Your gameday menu should be comprised of your most popular and most efficient items. Think about fun shareable plates such as like quesos, wings, etc. It should be fairly scientific to determine those dishes through sales records, outside reviews, and conversations with your kitchen hierarchy. These efforts will hopefully produce a menu that spends less time in your guests’ hands, therefore getting their orders into the kitchen earlier.

The Business Benefits of a Gameday Menu

In the kitchen, the benefits are plentiful. A smaller range of dishes allows your line cooks more space in their station to keep backups of their mise en place. Making room for extra third pans full of burgers or containers of nacho accoutrements will keep your cooks on the line rather than running between their post and the walk-in. It goes without saying that your cooks cannot cook away from their stoves, so the less time they spend off the line, the sooner the food gets to your guests.
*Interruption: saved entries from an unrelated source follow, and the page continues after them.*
First-principles data

1. InBNSb (R3m): SCAN average DOS within approximately ±0.2 eV of the Fermi level 0.115 states/eV per atom
2. Ag3 Cl4 K1 (Pm-3m): DFT (PBE) electron effective mass m* 0.29 m_e
3. Ag: vdW-DF-cx average DOS within approximately ±0.4 eV of the Fermi level 0.284 states/eV per atom
4. Ag3 Pd1 (Pm-3m): DFT (PBEsol) bulk modulus B0 137 GPa
5. Ge3 Si1 (P-4m2), +1.5% uniaxial deformation along [001]: DFT (PBEsol) single-crystal elastic constant C44 63.24 GPa, E_strained − E_unstrained 1.540 meV/atom, axial stress under uniaxial loading (tensile positive) 1.525 GPa, Hill-averaged Poisson ratio 0.206, longitudinal sound speed in the polycrystalline material 5.566 km s⁻¹, polycrystalline shear wave velocity 3.386 km s⁻¹
6. CsCl-type PdBe: SCAN computed band-gap energy 0.0 eV
7. rock-salt LiBr (Fm-3m): DFT (PBE) arithmetic mean of the Voigt and Reuss shear moduli 16.23 GPa, E_Hill 40.27 GPa, single-crystal elastic constant C11 42.63 GPa, single-crystal elastic constant C12 17.43 GPa, single-crystal elastic constant C44 19.24 GPa [measured: shear modulus = 14.7 GPa (rock salt, 300 K, Hill average of single-crystal elastic constants, ultrasonic pulse), Young's modulus = 37.67 GPa (NaCl structure, polycrystal, 298 K, Voigt-Reuss-Hill average of single-crystal constants, from single-crystal elastic constants), C11 = 39.4 GPa (rocksalt), C12 = 18.8 GPa (rock salt, single crystal), C44 = 18.85 GPa (NaCl type, single crystal, 300 K, adiabatic)]
8. hexagonal HfB₂: DFT (PBEsol) average DOS within approximately ±0.4 eV of the Fermi level 0.092 states/eV per atom, arithmetic mean of the Voigt and Reuss shear moduli 256.9 GPa, E_Hill 583.0 GPa, single-crystal elastic constant C11 628.8 GPa, single-crystal elastic constant C12 64.74 GPa, single-crystal elastic constant C13 134.3 GPa [measured: shear modulus = 236 GPa (hexagonal, average shear modulus), Young's modulus = 581 GPa (polycrystal, 97.2% dense, micro-indentation at 3 N)]
9. 3R-CuInO₂: DFT (PBEsol) (remark: doubtful) Tr(κL)/3 at room temperature 24.84 W m-1 K-1, c-axis κ_lat at room temperature 29.22 W m-1 K-1, directionally averaged lattice thermal conductivity at room temperature without isotope scattering 25.27 W m-1 K-1
10. PbSb2O6 (P-31m), at 6 GPa: PET-OMat-S (machine-learned potential) volume per atom 14 A^3/atom [measured: PbSb2O6 (P-31m) at ambient pressure: volume = 14.54 Å³/atom (diffraction)]
11. CaF2-type PtAl₂: DFT (PBEsol) volume per atom 17 A^3/atom [measured: volume = 17.20 Å³/atom (diffraction)]
12. ZnCu (P63/mmc): r2SCAN meta-GGA ρλ product along [001] 7.681 10⁻¹⁶ Ω m²
13. graphite (C) (P63/mmc), +3% shear strain between [1-100] and [11-20]: GFN1-xTB (tight binding) computed band-gap energy 0.0 eV [measured: unstrained C (graphite, P63/mmc): band gap = 0.0 eV (0 K)]
14. vacancy-ordered double perovskite Rb₂PtCl₆ (Fm-3m): PET-MAD-S 1.6 (machine-learned potential) volume per atom 28 A^3/atom [measured: volume = 26.82 Å³/atom (diffraction)]
15. CaCN2 (R-3m), -0.75% biaxial strain in the (0001) plane: DFT (PBEsol) (remark: without LO-TO splitting) highest-frequency Γ mode without LO–TO splitting 2090 cm⁻¹ [measured: unstrained CaCN2 (R-3m): highest zone-centre phonon = 2031 cm⁻¹ (powder, IR absorption)]
16. C15 ZrMo₂, (001) biaxial strain, ε∥ = +2.4%, ε⊥ = 0: DFT (PBEsol) average DOS within approximately ±0.2 eV of the Fermi level 0.572 states/eV per atom, Drude plasma energy ħω_p averaged over directions 4.876 eV, intraband plasma energy for polarisation parallel to the basal plane 4.907 eV, free-carrier plasma energy in the c direction 4.814 eV, direction-averaged resistivity scaling figure of merit (ρ0λ) 12.14 10⁻¹⁶ Ω m², bulk resistivity × MFP, basal plane 12.04 10⁻¹⁶ Ω m²
17. B3 ZnO, -2% isotropic strain within the (001) plane: DFT (PBEsol) Hill-averaged Poisson ratio 0.388, longitudinal sound speed in the polycrystalline material 5.901 km s⁻¹, polycrystalline shear wave velocity 2.525 km s⁻¹, Debye temperature from elastic wave velocities 374.6 K [measured: unstrained ZnO (P63mc): Poisson's ratio = 0.36 (polycrystal, 298 K), Debye temperature = 416 K; unstrained ZnO (wurtzite, P63mc): transverse speed of sound = 2.857 km/s (single crystal, 298 K, Hill average from single-crystal constants, ultrasonic pulse); unstrained ZnO (zincite, P63mc): longitudinal speed of sound = 6.4 km/s]
18. Al1 Ga1 N2 (P3m1), +2% isotropic strain within the (11-20) plane: PBE+D3 volume per atom 11 A^3/atom
19. zincblende InN: DFT (PBEsol) bulk modulus B0 135 GPa [measured: InN (wurtzite, P63mc): bulk modulus = 126 GPa]
20. As1 La2 P1 (P4/mmm): DFT (PBEsol) density ρ 5.772 g/cc, average nearest-neighbor distance ⟨dNN⟩ 3.022 angstrom, mean bond length at the P site for 6-fold coordination 3.022 angstrom, mean bond length at the As site for 6-fold coordination 3.022 angstrom
21. B2 TiRu: PET-OMAD-S (machine-learned potential) bulk modulus B0 206 GPa
22. B2 CaTl: r2SCAN meta-GGA average DOS within approximately ±0.2 eV of the Fermi level 0.442 states/eV per atom, Fermi-surface average of vF 10.14 10⁵ m/s
23. WMoSi (R3m): WC average DOS within approximately ±0.2 eV of the Fermi level 1.048 states/eV per atom, Fermi-surface average of vF 3.844 10⁵ m/s
24. Cu1 Nb2 Ru1 (P4/mmm): DFT (PBEsol) wavenumber of the lowest-lying optical phonon at the Brillouin zone centre (negative if imaginary) 120.0 cm⁻¹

From a financial standpoint, controllable items are variables. The fewer variables you need to account for, however, the more predictable your bottom line becomes. Predictability lets you pinpoint your labor needs, product ordering, and menu pricing.

Another benefit to stability in one of your most normally fluctuating areas, is that it allows you to take risks where you may normally play it safe. Use a few slots on your gameday menu as canaries in the coal mine to try out new ideas before implementing them full-time.

What Do Your Guests Want?

Remember, these are hungry sports fans at your door. While no group is a monolith, you’ll have quite a few “red-blooded American” archetypes packing your booths and barstools. These guests aren’t necessarily averse to trying new things, but it’s a careful process. Don’t be afraid to challenge their taste buds, but you don’t want to scare them off, either. Your menu should at least feel familiar to the eyes before you surprise their mouths.

From a cuisine standpoint, globalization and multiculturalism have made eaters more adventurous than ever. African, Thai, and Peruvian flavors are the current tastes du jour. While you shouldn’t overhaul your menu to look like a PBS travel documentary, adding the occasional touch of international flair can add the right amount of contrast. Subbing out your rice for couscous, tossing your chicken wings with sweet Thai chili sauce, or adding empanadas to your appetizer selection can prove to be just the right amount of different.

Balancing old with new while keeping your kitchen humming will give you a proper mix of comfort and excitement that will parallel the gameday experience as a whole.